Within the law enforcement community, unlike most other occupations, a unique bond exists among police officers. A strong sense of camaraderie prevails and police officers view themselves as a tight-knit family. Their profession exposes them to high risk and grave danger. Consequently, when a police officer is injured or killed in the line of duty the impact is profound, and its effect strikes to the core of their individuality and their role as police officers. A universal understanding exists among police that they are part of a brotherhood and, when something bad happens to an officer, they feel the concern, pain, sorrow, and grief that penetrate their world. Craig W. Floyd, Chairman and CEO of the National Law Enforcement Officers Memorial Fund recognizes, "While the number of officers killed in the line of duty has generally declined in recent years, the fact that one officer is killed every two-and-a half days in our country is a sober reminder that protecting our communities and safeguarding our democracy come at a heavy price."
- In 1998, a gunman killed United States Capitol Police Detective John Gibson and Private First Class Jacob Chestnut, while on duty at the United States Capitol.
- In August 2003, Montgomery County (MD) Police Officer Kyle Olinger made a routine traffic stop that changed his life.
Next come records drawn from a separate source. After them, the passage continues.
Estimates, from a fitted model

# ML-estimated a lattice parameter [Å]; ML-estimated volume per atom [Å³]
ZrSbPt (I4/mmm) | 5.500 19.44
Tl2Re7Cl18 (R-3) | 10.73 25.6
PrAl0.89Ga3.11 (I4/mmm) | 4.379 19.82
DyAlRe (P6_3mc) | 6.73 19.23
Na6CdS4 (P6_3mc) | 8.75 23.2
Sn3.5Ge0.5P2.65 (R-3m) | 6.64 23.8
CeIr9Ge4 (I4/mcm) | 7.71 15.44
GaNdRh4 (P6/mmm) | 5.278 16.75
HfNi4Ga (P6/mmm) | 6.299 12.79
LuTa4In (F-43m) | 7.96 19.90
Hf5ZnSb2 (I4/mcm) | 8.74 20.7
Ba2Nd2CoW2O12 (R-3m) | 5.043 13.29
Zr4WBi2 (I4/mcm) | 10.60 22.5
Ca2GeB2O7 (P-421m) | 6.93 10.55
Ca1.5La2.5Bi3 (I-43d) | 8.79 33.1
Ti0.71Zr0.29 (P6/mmm) | 5.331 19.14
Eu2W0.16Ir1.84O7 (Fd-3m) | 9.88 12.38
Si0.99Sn0.01 (Fd-3m) | 6.162 20.3
Lu2Zr2O7 (Fd-3m) | 9.98 12.81
Ga2NiTe4 (Fd-3m) | 8.22 27.1
Nb0.98Ti0.02FeSb (F-43m) | 6.032 17.36
LuTiAs (P-62m) | 4.517 19.30
Ge0.965Al0.0398Ga0.0012O2H0.017 (P4_2/mnm) | 4.411 9.28
K2SrAs4O12 (P4/nbm) | 9.33 15.74
Fe2Ge4Pb3O14 (P321) | 8.79 13.84
CaNaP (P6_3/mmc) | 6.54 23.2
MgSi2Li (Fm-3m) | 7.26 17.77
NaZn4P3 (R-3m) | 3.981 18.88
Li2SiF6 (Fm-3m) | 6.50 9.92
Sn13Ir3 (R-3c) | 7.20 22.8
Ta4Fe4Si7 (I4/mmm) | 7.07 13.16
CeGa2Ru2B (P4/mmm) | 4.231 15.94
ZnAsS (RT): ML-estimated compression modulus = 43.1 GPa

# room-temperature ML-estimated bulk modulus for SiNiO3
value = '142 GPa'

# ML-estimated bulk modulus B of Tm3PrO6 (P2_1/m, no. 11): 99 GPa

Moreover, DyMnS3 has an ML-estimated bulk modulus of 86 GPa.

The ML-estimated bulk modulus K of KAs3 is 14 GPa.

Co2AgS4 — ML-estimated incompressibility: 90 GPa

F2 is characterized by an ML-estimated bulk modulus K of 4.33 GPa.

After pulling over a vehicle, he was shot on the scene and was left with a .32 caliber bullet lodged in his spine that resulted in him being paralyzed and in a wheelchair. He was told he would likely never walk again.
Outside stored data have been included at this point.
Output of a DFT surrogate (not simulated directly)

## SrCaZr2O6 (Imm2), (100) surface
ML-RPBE results
*CO adsorption energy ΔE from RPBE: -0.53 eV

## amorphous Si82Mg10Al8 oxide
ML-DFT (r2SCAN) results
remark: a learned potential made the glass
estimated gap with tail states: 4.77 eV

## cryolite-type ScNa₃F₆, (101) surface plane
ML-DFT (r2SCAN) results
ionization potential: 8.04 eV

## Y4As5W3O3 (P6/mmm)
ML-hybrid DFT (HSE06) results
estimated band gap E_g: 0.00 eV

## Pd₂CaBa₃ (C2/m)
ML-DFT (r2SCAN) results
estimated band gap E_g: 0.00 eV

## Zn₁₇YLi (P4bm), V_Zn×, at the Zn-rich extreme
ML-DFT (r2SCAN) results
defect formation energy: 0.36 eV

## glassy GeSbTe (atomic ratio Ge:Sb:Te = 14:15:71)
an ML model of a learned potential results
mass per unit volume: 5.71 g cm⁻³

## BeInRhO4 (P4122)
ML-DFT (r2SCAN) results
incompressibility: 187 GPa

## Cu8Ga7IrO16 (Pn-3m)
ML-r2SCAN+U results
incompressibility: 168 GPa

## Sr4FeSbO8 (Cmmm), (010) surface
ML-DFT (r2SCAN) results
γ_surf: 0.78 J m⁻²

## Yb3Ge5 on ZnS(110)
ML-DFT (r2SCAN) results
interfacial energy: -0.47 J m⁻²

## α-Cr, dilute Ba solute
ML-DFT (r2SCAN) results
dissolution energy from the elemental solute: 6.54 eV

## Ba₃GeO₄ (P4̄)
ML-DFT (r2SCAN) results
electron band mass: 1.33 m_0

## amorphous Hf68As19Sn13 oxide
ML-r2SCAN+rVV10 results
remark: a learned potential made the glass
density (d): 7.99 g cm⁻³

## Cd3(CO3)2 (R-3c)
ML-DFT (r2SCAN) results
high-frequency dielectric constant ε_∞ (r2SCAN): 3.51

## Fmmm Rb2P3(001) on Pnma LaAsTe(100), fit 2
ML-r2SCAN+rVV10 results
remark: this method failed a lab check
interfacial work of separation: 0.67 J m⁻²

## OsGe (P2₁3), (100) surface plane
ML-DFT (r2SCAN) results
γ_surf: 1.85 J m⁻²

## amorphous Ge61Lu25Si14 oxide
ML-r2SCAN+rVV10 results
remark: a learned potential made the glass
modulus of elasticity: 71 GPa

## CdTlRbTe₃ (Cc)
ML-r2SCAN+rVV10 results
shear elastic modulus: 8.2 GPa

## VNi₂Ga deposited on Cd₂SeTe(110)
ML-r2SCAN with HSE06 band edges results
remark: this method failed a lab check
Schottky barrier height for electrons: -0.26 eV

## Al₃Mo₄V₂C₃ (C2/c), (100) surface plane
ML-RPBE results
*CO adsorption energy ΔE from RPBE: -1.61 eV

## LaIrGe3 (I4mm), neutral Ge vacancy, Ge-rich
ML-DFT (r2SCAN) results
defect formation energy: 1.60 eV

## AlAsSb (25% Sb)/In₀.₃₁₂₅Al₀.₃₁₂₅Ga₀.₃₇₅P interface on ZnTe(110)
ML-HSE06 + spin-orbit coupling results
remark: this method failed a lab check
E_v(AlAs₀.₇₅Sb₀.₂₅) - E_v(In₀.₃₁₂₅Al₀.₃₁₂₅Ga₀.₃₇₅P): 0.17 eV

## BaS(100)/Mg(0001) junction
ML-r2SCAN+rVV10 results
remark: this method failed a lab check
interfacial work of separation: 0.54 J m⁻²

Estimates, from a fitted model

Columns: ML-estimated enthalpy of formation [eV/atom]; ML-estimated isotropic shear modulus [gigapascals]
BiSCl0.33I0.67 -0.50, 13
Os1 Sc1 -0.46, 70
Al1 F1 O1 -3.73, 110
Ag5 Ga3 -0.04, 28
Tb2Zr2O7 -3.84, 90
CoPd3RuRh4 0.01, 100
P1 Sb1 Se5 -0.13, 10
Ag1 K1 S1 -0.79, 16
cubic Cd17 Ga12 (#217) -0.01, 19
C3 Hf1 Si2 -0.41, 110
Co1 In5 La1 O10 -2.11, 60
TaC0.784O0.196 -0.97, 170
La2 O5 Zr1 -3.83, 61
Yb2Fe3Pt3 -0.60, 49
O6 Sn1 Sr4 -2.86, 55
Cl4 I6 Zn5 -1.00, 7.5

A fitted model's guesses for possibly hypothetical materials (not simulated directly).

We ran ML-r²SCAN+rVV10 with HSE06 band edges on Li on Cd's site in Cu2CdSiTe2Se2 (Fmm2) (remark: further charges may be stable) and found that its (-1/0) CTL above the VBM is 0.0 eV.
Surrogate-model predictions for possibly hypothetical materials (not first-principles results):

Calculations on Al0.875Ga0.125As0.25P0.6875Sb0.0625/In0.1875Al0.8125P on GaAs(001) with ML-HSE06+SOC (remark: this method failed a lab check) yield a valence band offset (Al$_{0.875}$Ga$_{0.125}$As$_{0.25}$P$_{0.6875}$Sb$_{0.0625}$ relative to In$_{0.1875}$Al$_{0.8125}$P) of 0.31 eV.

- In June 2005, Prince George's County (MD) Police Corporal Steven Gaughan was shot and killed following a routine traffic stop when he pursued a suspect on foot.
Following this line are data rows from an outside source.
Q: What does ML-r2SCAN+rVV10 give for the Ti-ended 211 MAX-structured Ti₂SnC(0001)–CoAl(110) interface (remark: this method failed a lab check)?
A: The separation work is 4.65 J m-2.

Task: estimate the ML-r2SCAN meta-GGA result for largely disordered AlIr on amorphous HfO2 (remark: a learned potential made the glass; this method failed a lab check).
Answer: effective work function (EWF) 4.05 eV

Task: estimate the ML-r2SCAN+rVV10 result for cuprite Cu₂O(110)/hexagonal ScAl₃C₃(0001), lattice match 2 (remark: this method failed a lab check).
Answer: ideal work of separation (W_sep) 3.02 J m-2

Q: What does ML-r2SCAN meta-GGA give for Zn2Sn2SbP3 (space group P2221)?
A: The high-frequency dielectric constant ε∞ (r2SCAN) is 12.7.

Task: estimate the ML-r2SCAN+rVV10 with HSE06 band edges result for P42/mnm TiO2(110) on I4/mmm Ca4As2O(001).
Answer: valence band offset Ev(TiO₂) − Ev(Ca₄As₂O) -2.94 eV

Task: estimate the ML-HSE06 hybrid DFT result for LaLiTe₂ (space group R3̄m, #166).
Answer: estimated band gap 1.72 eV

Q: What does ML-r2SCAN meta-GGA give for Co₂O₂CN₂(101̄1) (space group P3̄m1, #164)?
A: The E_vac − E_VBM is 5.41 eV.

Q: What does ML-r2SCAN meta-GGA give for Sn₂Ni₁₈GaSb₂Se (space group P6₃/mmc, #194)?
A: The estimated band gap is 0.00 eV.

- In May 2006, Detective Vicky O. Armel and Master Police Officer Michael Garbarino of the Fairfax County (VA) Police Department were shot and killed in the parking lot of Sully station by a heavily armed 18-year-old, Michael Kelly, who subsequently killed himself.
In the above-described incidents, the officers are victims. However, police officers do not like to be labeled with this term. Joseph A. Rollo, Director of Psychological Services for the Prince George's County (MD) Police Department states, "Police abhor the sense of being a victim." He explains the notion of becoming a victim runs contrary to their profession and training that is geared towards taking control. Mr. Rollo says, "Where deadly force is used, we work to restore a sense of control. With police, it is a process that needs to happen more quickly, and it can extend to family members."
Mr. Rollo relates that police are stronger, recognize threats, and are more vigilant. He states, "When something breaks that down, it can be debilitating. They also rely on the notion of brotherhood/sisterhood to provide back up. When there is a threat to that, it challenges the notion they are invulnerable."
Ms. Shirley Gibson, the Immediate Past President of Concerns of Police Survivors (COPS), concurs with Mr. Rollo concerning the fact that officers do not perceive themselves as victims. She states, "When shots are fired, they run towards gunfire--not away from it. Law enforcement is a calling that these men and women answer to and are so committed to that they would never doubt they could be there to take care of a situation." She acknowledges that the badge officers wear was, at one time, looked at as a shield but now is viewed as a target.
Former U. S. Capitol Police Chief and current U. S. Senate Sergeant-at-Arms, Terrance W. Gainer, also understands the critical issues that surround line of duty deaths. He states, "Police officers do not like to admit they are hurting" and he admits, "Nerves are pretty raw." Police chiefs face challenging times. Gainer states the key is having a command environment that permits sharing when an emergency is not taking place. He comments, "It doesn't all magically happen after an incident. It has to be a pattern of practice of the department."